Just like any other business, building and running a factory in Thailand requires compliance with numerous regulations, in particular the Factory Act B.E. 2535 (as amended from time to time)(“Factory Act”). The second and third amendments to the Factory Act were published in the Royal Gazette on 26 April 2019 and will come into force 180 days afterwards for the second amendment and one day afterwards for the third amendment (i.e., 27 April 2019).
This executive summary will highlight the essential modifications that may affect investors looking to establish a factory or who own an existing factory.
1.1 Meaning of “Factory”
Prior to the amendments, “Factory” was defined as a building, premises, or vehicle using machine or machines with total power or an equivalent of five horsepower or more, or which employs seven workers or more with or without machinery to manufacture, produce, assemble, pack, repair,maintain, test, improve, process, convey, keep, or destroy anything in accordance with the type or kind of factory as prescribed in the Ministerial Regulations.
The amendments changed the definition to mean building, premises, or vehicle using machine or machines with total power or an equivalent of fifty horsepower equivalent to or over fifty horsepower, or which employs fifty workers or more with or without machinery to operate the factory in accordance with the type or kind of factory as prescribed in the Ministerial Regulations.
As can be seen from these changes, the Factory Law now focuses on larger scale manufacturing by changing references in the definition of “Factory” from five horsepower to be fifty horsepower and from seven workers to fifty workers. As a result, smaller manufacturing operations will no longer be subject to the Factory Act.
1.2 “To Establish a factory.”
Prior to the amendments, establishing a factory was defined as the “construction of buildings for the installation of machinery to engage in factory operation or installation of machinery for engaging in factory operation in the buildings, premises, or vehicles to engage in such operation.”
Following the amendments, establishing a factory now means “installation of machinery for engaging in factory operation in the buildings, premises, or vehicles to engage in such operation or bring the employee to perform the factory business in case of non factory machine usage.”
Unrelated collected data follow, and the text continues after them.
All results below come from a machine-learned surrogate that estimates what the named method would give; none is a calculation or measurement. Some random noise has been added.

System: the Ag interstitial where Os meets Ge(001) (remark: an idealized interface); functional: ML-estimated r2SCAN; segregation energy (negative when the best interface site is more stable than a site inside the semiconductor): -2.2 eV.
Note that the ML-estimated HSE06 binding energy of the complex for neutral pair from neutral constituents (> 0 is attractive) for a Sr–Cu defect pair (Sr_Ga–Cu_i) in zincblende GaAs (F-43m) is 1.6 eV.
For PtCoO₂(011̄2) coated with Pt(111), with H at 0.60 monolayer coverage at the boundary (remark: not checked against measurements), the separation energy per unit area (after relaxation, impurity kept on the side that minimizes the energy) expected from ML-estimated r2SCAN is 1.1 J/m^2.
For a complex of a Se dopant on an O site and an Ag interstitial (Se_{O}–Ag_{i}) in sinoite (disilicon dinitride oxide), the binding energy for neutral pair from neutral constituents (isolated defects minus complex) expected from ML-estimated HSE06 is -0.4 eV.
Within the ML-estimated r2SCAN approximation, the segregation energy per dopant atom for S on the Si sublattice sitting between the Tm film and the SiGe(110) surface (remark: an idealized interface) takes the value -3.9 eV.
ML-estimated HSE06 puts the trap binding energy (last interstitial only, all species neutral, positive if trapped) for the Zn_i defect held at the Te3V complex in diamond-cubic Ge (Fd-3m) at 2.1 eV.
If you need the pairing energy (isolated neutral defects minus neutral pair, positive if bound) for Cr on the W sublattice next to one Ni atom adsorbed on the sheet in WS₂ monolayer, ML-estimated HSE06 gives 2.2 eV.
In this work, the E_bind (neutral pair from neutral constituents, positive = bound) for a pair made of a substitutional tantalum impurity at the copper site and an interstitial carbon atom in red copper oxide (Cu₂O) (Pn3̄m) at the ML-estimated HSE06 level is 2.48 eV.
ML-estimated r2SCAN puts the bulk-to-interface segregation energy for a single Zn atom replacing Si placed at the W₅Si₃-on-Si(111) interface (remark: an idealized interface) at about -1.7 eV.
Density functional theory with ML-estimated r2SCAN puts the segregation energy (final minus initial energy as the dopant leaves the semiconductor interior for the best interface site) for the Mg-on-Si substitution at the interface of VIr on Si(001) (remark: an idealized interface) at -3.5 eV.

Surrogate-model predictions

I4/mmm Pt2Si(101) on Pnma BaBr2(100); ML-predicted r²SCAN+rVV10 (remark: this method failed a lab check: work of separation); work of separation W_sep: 0.53 J/m^2
film of ZrSiSe(001) on LaMg(100); ML-predicted r²SCAN+rVV10; work of separation W_sep: 1.61 J/m^2
film of TlI(010) on BeSe(110); ML-predicted r²SCAN+rVV10; work of separation W_sep: 0.28 J/m^2
In(101) on Ta2O5(110) (B-type pentoxide structure); ML-predicted r²SCAN+rVV10 (remark: this method failed a lab check: a work of adhesion's change between two substrates); work of separation W_sep: 0.82 J/m^2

As a result of the amendments, construction of a factory is no longer covered under the Factory Act as part of establishing a factory. Instead, establishing a factory is limited to situations where employees are brought in following construction in order to get the factory operational. A license is still required prior to operations if the factory is of factory type-3.
This change will also result in amendments to the regulations for determining the factory’s categorization. Hearings are currently being conducted on this point and it is expected that ministerial regulations governing all categories and types of factory will be issued (see here for further details: http://php.diw.go.th/rubfung/show.php)
- Cancellation on duty to renewal License
Prior to the amendments, maintaining a type-3 factory license required renewal every five years; otherwise, the factory’s operations could be suspended (Sec 15 of Factory Act). Following the amendments, however, there is no longer a requirements to renew the license.
There are, however, hearing s being conducted to consider a possible amendment to the annual fee, and if approved would then become a ministerial regulation. Failure to pay the annual fee would result in monthly penalties of 5%, and if such failure continues without reasonable cause, the authorities will have the power to suspend the operation. (Sec 43 of Factory Act). (see here for further details: http://php.diw.go.th/rubfung/show.php).
As a result of the amendments, current and potential factory owners will want to consider not only the amendments, but any subsequent ministerial regulations that are issued as a result.